What the task asks — List every word or passage that stands in quotation marks in the blog post below on implementing data integrity, in order of appearance.

Text segment —
Implementing Data Integrity
- 0 Comments
In this blog post, we’ll look at a few of the issues involved in creating the physical model of the problem space: the database schema. Moving from one level to another is primarily a change in terminology—relations become tables and attributes become fields—except for issues of data integrity. These never map quite as cleanly as one wants.
Unknown and Nonexistent Values (Again)
I somewhat blithely declared that domains and attributes should be examined to determine whether they are permitted to be empty or unknown without considering how these constraints might be implemented. The implementation issue (and it is an issue) can’t be avoided once we turn to the database schema.
The soi-disant “missing information problem” has been acknowledged since the relational model was first proposed. How does one indicate that any given bit of information is either missing (the customer does have a surname, we just don’t know what it is) or nonexistent (the customer doesn’t have a middle name)? Most relational databases, including Microsoft Jet databases and SQL Server databases, have incorporated the null as a way of handling missing and nonexistent values.
To call the null a solution to the issue is probably excessive, as it has numerous problems. Some database experts reject nulls entirely. C. J. Date declares that they “wreck the model,”1 and I’ve lost track of how many times I’ve heard them declared “evil.” Any remarks about the complexity of handling nulls or rueful admissions to having been caught out by them will result in remarks along the lines of “Good. You shouldn’t be using them. They should hurt.”

Provided data —
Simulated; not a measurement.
{"formula": "K2Ge(IO3)6", "space_group": "R-3", "property": "point defect", "of": {"defect": "N on O's site", "site": ["O", "18f", 0.0794, 0.1556, 0.1013]}, "method": {"name": "HSE06 supercell at one k-point, with the atoms held where r²SCAN left them after a search in PBEsol, and corrected for its size", "program": "VASP 6.6.1, with our DFT code for the band gap and the permittivities, and pydefect 0.10.1 for the correction"}, "notes": ["Only the nearest neighbours are listed, so longer bonds may be left out.", "The remaining notes are on the crystal's structure and ground state.", "The gap in r²SCAN is typically 20 to 30% too narrow, by our tests."], "caution": "Some of these results are doubtful; see the notes after them.", "structure": {"cell": {"a": 11.167, "c": 11.394}, "sites": [["K", "6c", 0, 0, 0.3244], ["Ge", "3a", 0, 0, 0], ["I", "18f", 0.0208, 0.4104, 0.7742], ["O", "18f", 0.0532, 0.5716, 0.3611], ["O", "18f", 0.0641, 0.5362, 0.1205], ["O", "18f", 0.0794, 0.1556, 0.1013]], "relaxed_in": "r²SCAN", "starting_structure": "a measured one from the Crystallography Open Database"}, "values": {"host_band_gap_eV": 4.53, "stable_charges": null, "transition_levels": [{"charges": "+3/+2", "above_valence_band_eV": 1.08, "below_conduction_band_eV": 3.45}, {"charges": "+2/-1", "above_valence_band_eV": null, "below_conduction_band_eV": null}]}, "ground_state": {"method": "r²SCAN", "program": "our DFT code", "energy_above_hull_meV_per_atom": 0, "magnetic_order": "none"}, "notes_on_the_results": {"notes": ["Charges from +3 to −1 were calculated, in a supercell of 54 atoms whose images lie 10.0 Å apart. There, at one mean-value k-point, away from Γ, VASP relaxed 19 defect structures with PBEsol, and then, with r²SCAN, the best at each charge that the defect held. A relaxation stops, often at its first step in the second functional, once it is predicted to gain under 4 meV more in the first or 8 meV in the second, and that gain is counted. One that runs out of steps may have up to 50 meV left. The size correction (after Kumagai and Oba) uses a static permittivity of 11.4 to 13.1 by axis. Of three sites it is on the one that is lowest at a charge of −1, by 0.06 and 0.23 eV in PBEsol. Its other charges were started only there, and on another site its levels may differ.", "VASP then ran HSE06 on five of the defect's structures and on the perfect cell, with the atoms held. Those are the states that were stable in r²SCAN or might become so, and the hybrid hasn't tested any other charge. The valence-band top is the perfect cell's highest level, moved by r²SCAN's step from its k-point to the true top, and the gap of 4.5 eV is HSE06's by our DFT code. These values leave out spin–orbit coupling, which narrows the ground state's gap by 0.05 eV.", "The study in r²SCAN has these doubts. The closed shell at a charge of +1 came out unstable beside a stable open one, from whose structure it wasn't started. So a lower form or spin of it may have been missed, and its energy and levels aren't settled. The hybrid ran only on its structures, so a level beside a charge of +1 isn't settled here either.", "As the Fermi level rises through the gap, the defect's charge seems to go from +3 to +2, then −1. (+3/+2) lies 1.08 eV above the valence-band top and 3.45 eV below the conduction-band bottom. (+2/−1) isn't settled, and came out 1.79 eV above the valence-band top and 2.73 eV below the conduction-band bottom. It takes more than one electron at once (negative U), and there the charge +1 lies 0.24 eV higher and 0 lies 0.02 eV higher.", "Counting from the valence-band top, the study from r²SCAN's energies, in the same gap, has (+3/+2) at 1.16 eV; (+2/0) at 1.72 eV; (0/−1) at 1.83 eV. Not all of that study's levels are settled.", "At a charge of −1, it has 1 I at 1.86 Å and 1 Ge at 1.88 Å, where O had 1 Ge at 1.90 Å and 1 I at 1.90 Å. At a charge of +2, with one unpaired electron and 93% of the atoms' spin on one N and one O, it has 1 O at 1.29 Å and 1 Ge at 2.07 Å, where O had 1 Ge at 1.90 Å and 1 I at 1.90 Å (of which 1 I is now 2.14 Å away), and lies 0.6 Å off the site, and one O atom has moved 1.1 Å towards the defect's site. At a charge of +3, it has 1 O at 1.21 Å, where O had 1 Ge at 1.90 Å and 1 I at 1.90 Å (of which 1 Ge is now 2.15 Å away and 1 I is now 2.36 Å away), and lies 0.9 Å off the site, and one O atom has moved 1.2 Å towards the defect's site.", "At a charge of +3, HSE06 leaves a force of 1.6 eV/Å, net of any in the perfect cell, on an atom, so that state might gain up to some tenths of an eV by relaxing.", "HSE06 often makes so wide a gap too narrow, by a few tenths of an eV or, in the widest, by over 2 eV, so levels may lie further from one edge or both than is given, and one just inside the true gap may be missed."], "on_the_method": {"known_error": "Only two deep acceptors' levels were checked, which were 0.06 and 0.13 eV deeper than measured."}}, "run_times": {"this_property": ["Our DFT code, HSE06 single point with band energies (27 atoms, 3×3×3 k-mesh, bands at 2 k-points): 2.0 min on 16 vCPUs (Intel Xeon).", "Our DFT code, r²SCAN single point with band energies (27 atoms, 54 k-points, bands at 4 k-points): 11 s on 16 vCPUs (Intel Xeon).", "Our DFT code, r²SCAN DFPT Γ-point phonons, permittivity and Born charges with their ground state (27 atoms, 3×3×3 k-mesh, further k-points of its own for the field's response): 81 s on 16 vCPUs (Intel Xeon).", "pydefect, finite-size charge corrections, 25 runs: 1 to 3 s each on 4 vCPUs, summing to 47 s.", "Its runs, timed or not, include those on the perfect crystal, and the semilocal search for the defect's structures."]}}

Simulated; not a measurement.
{"formula": "Ba2HfOS3", "space_group": "Immm", "property": "infrared spectrum", "method": {"name": "r²SCAN, from the harmonic vibrations at Γ and the Born charges", "program": "dft", "known_error": "In our tests of r²SCAN on 200 measured infrared and Raman lines of 41 crystals, half of the frequencies were within 1.6% and nine in ten within 7%, soft ones worst, but no intensity was compared with a measurement."}, "notes": ["By symmetry, the optical modes are 2Ag + 2B2g + 2B3g, seen in Raman spectra alone; and 4B1u + 4B2u + 4B3u, seen in infrared spectra alone.", "Only a few kinds of bond are examined in naming a mode's motion, so it may also stretch others.", "The lines are at their harmonic, transverse frequencies. Stability away from Γ wasn't calculated. Intensities are areas, averaged over directions and for a mole of the formula as it's written. A relative one has the largest as 100, and is null where symmetry forbids the line. Brackets give the direction of the field that is absorbed. Only the main shares of the kinetic energy are given.", "The values leave out spin–orbit coupling.", "The remaining notes are on the crystal's structure and ground state.", "The gap in r²SCAN is typically 20 to 30% too narrow, by our tests."], "caution": "Some of these results are doubtful; see the notes after them.", "values": {"infrared_active_lines": 12, "strongest_line_cm-1": 356, "its_intensity_km_per_mol": 1702, "total_intensity_km_per_mol": 5868, "highest_polar_longitudinal_frequency_cm-1": 524, "lines": [{"frequency_cm-1": 16, "symmetry": "B2u (∥ b)", "relative_intensity": 7, "raman_active": false, "kinetic_energy": "Ba 36%, Hf 29%, O 26%"}, {"frequency_cm-1": 59, "symmetry": "B3u (∥ a)", "relative_intensity": 14, "raman_active": false, "kinetic_energy": "Hf 68%, Ba 24%"}, {"frequency_cm-1": 64, "symmetry": "B3g", "relative_intensity": null, "raman_active": true, "kinetic_energy": "Ba 96%"}, {"frequency_cm-1": 79, "symmetry": "B2g", "relative_intensity": null, "raman_active": true, "kinetic_energy": "Ba 94%"}, {"frequency_cm-1": 87, "symmetry": "B1u (∥ c)", "relative_intensity": 5, "raman_active": false, "kinetic_energy": "Ba 42%, Hf 38%"}, {"frequency_cm-1": 115, "symmetry": "Ag", "relative_intensity": null, "raman_active": true, "kinetic_energy": "Ba 100%"}, {"frequency_cm-1": 140, "symmetry": "B3u (∥ a)", "relative_intensity": 51, "raman_active": false, "kinetic_energy": "S 74%, Ba 21%"}, {"frequency_cm-1": 155, "symmetry": "B2u (∥ b)", "relative_intensity": 41, "raman_active": false, "kinetic_energy": "S 86%"}, {"frequency_cm-1": 162, "symmetry": "B2g", "relative_intensity": null, "raman_active": true, "kinetic_energy": "S 94%"}, {"frequency_cm-1": 165, "symmetry": "B2u (∥ b)", "relative_intensity": 31, "raman_active": false, "kinetic_energy": "O 56%, Hf 34%"}, {"frequency_cm-1": 177, "symmetry": "B3u (∥ a)", "relative_intensity": 15, "raman_active": false, "kinetic_energy": "S 89%"}, {"frequency_cm-1": 180, "symmetry": "B3g", "relative_intensity": null, "raman_active": true, "kinetic_energy": "S 96%"}, {"frequency_cm-1": 193, "symmetry": "B1u (∥ c)", "relative_intensity": 65, "raman_active": false, "kinetic_energy": "S 55%, Hf 29%, O 16%"}, {"frequency_cm-1": 216, "symmetry": "B1u (∥ c)", "relative_intensity": 2, "raman_active": false, "kinetic_energy": "S 72%, O 19%"}, {"frequency_cm-1": 294, "symmetry": "B1u (∥ c)", "relative_intensity": 0, "raman_active": false, "kinetic_energy": "S 51%, O 48%"}, {"frequency_cm-1": 297, "symmetry": "Ag", "relative_intensity": null, "raman_active": true, "kinetic_energy": "S 100%"}, {"frequency_cm-1": 356, "symmetry": "B3u (∥ a)", "relative_intensity": 100, "raman_active": false, "kinetic_energy": "O 88%", "motion": "stretches Hf–O"}, {"frequency_cm-1": 358, "symmetry": "B2u (∥ b)", "relative_intensity": 14, "raman_active": false, "kinetic_energy": "S 83%"}]}, "structure": {"cell": {"a": 4.142, "b": 5.037, "c": 16.272}, "sites": [["Ba", "4i", 0, 0, 0.3543], ["Hf", "2a", 0, 0, 0], ["O", "2b", 0, 0.5, 0.5], ["S", "2d", 0.5, 0, 0.5], ["S", "4i", 0, 0, 0.16]], "relaxed_in": "r²SCAN", "starting_structure": "a calculated one from the Alexandria database"}, "ground_state": {"method": "r²SCAN", "program": "dft", "energy_above_hull_meV_per_atom": 53, "magnetic_order": "none"}, "notes_on_the_results": {"notes": ["The Born charges, as means over directions and each element's atoms, are 2.67 for Ba, 5.92 for Hf, −3.31 for O and −2.65 for S. A line's dipole needn't follow from the mean Born charges, since their principal values run from −6.32 to −1.63 for O and from −4.47 to −1.61 for S.", "The polar mode at 16 cm⁻¹ is so soft that a small error in the forces would move it far.", "The lowest vibration at Γ, at 16 cm⁻¹, is too near zero to tell whether the crystal would distort."]}, "run_times": {"this_property": ["r²SCAN DFPT Γ-point phonons, permittivity and Born charges with their ground state (7 atoms, 100 k-points, further k-points of its own for the field's response): 32 s on 16 vCPUs (Intel Xeon).", "r²SCAN DFPT Γ-point phonons with their ground state (7 atoms, 392 k-points): 41 s on 16 vCPUs (Intel Xeon).", "Together these used 19 vCPU-minutes."]}}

Output for this task —
- “missing information problem”
- “wreck the model,”
- “evil.”
- “Good. You shouldn’t be using them. They should hurt.”